Webalizer has not been updated since 2013. It works fine, but don't expect it to get any new features beyond what the current version has.
Webalizer can create a simple HTML page with some graphs and some data about your website's traffic.
It's main areas are:
- Monthly Statistics (no graphs, just numbers)
- Daily Statistics (with graph) with hits, files, pages, visits, sites and KBytes. It doesn't say how many pages a single visitor viewed or things like that (you can just divide pages by visits to know) but it does give a nice overview.
- Hourly Statistics (with a graph). The statistics it shows you are per-hour for the entire month.
- Top XXX URLs (configurable how many)
- Top XXX URLs by KBytes
- Entry and Exit pages
- Top XXX referrers
- Top search strings (if you configured it so it knows about search-engines)
- Top XXX user-agent strings (you have to manually configure it if you want them grouped)
- Top XXX of total countries (this works fine if you configure it to use a GeoIP database)

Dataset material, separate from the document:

Relaxed structures: Pna21 ZnGeN2(010) on Pmc21 AlGaN2(100) [wurtzite (11-20)]

1 cell of ZnGeN2(010) on 1 of AlGaN2(100), with [001] along [001]; the film is strained by −0.1% and −1.8% in the plane and +0.7% along its normal. The learned potential PET-MAD placed the film on the substrate, for up to three pairs of terminations. DFT then relaxed up to 6 Å on each side of the interface, with the rest of the substrate held and the rest of the film rigid, and the same atoms of each slab alone.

Webalizer does give an overview of the most important things you need to know about a site if, and only if, you done a tad too much configuration compared to what should be required. Put simply, there are quite a few things that requires manual configuration. Bots, web spiders and other things that shouldn't be included as regular visitors have to be manually excluded. User-agents are not grouped by default. They can be grouped, but you have to list all the strings you want to be grouped and you can only use one string. That makes it hard to put those using Chrome on Windows in one group and those who use Chrome on Android in another group. You do have one string, so you could put everyone using Windows in one group and those using Android in another; but then you can't tell how many Windows-users use what browser. It would be nice if Webalizer could group user-agents using two strings but it can't.
Webalizer is better than nothing, and it's something that does work. And it's fairly fast thanks to it's support for history files. You can parse a lot with Webalizer, re-set the log and keep the historical statistics. This is also nice from a privacy-perspective, you can run Webalizer every 6 hours and eradicate the old log while keeping the actual statistics from prior periods intact.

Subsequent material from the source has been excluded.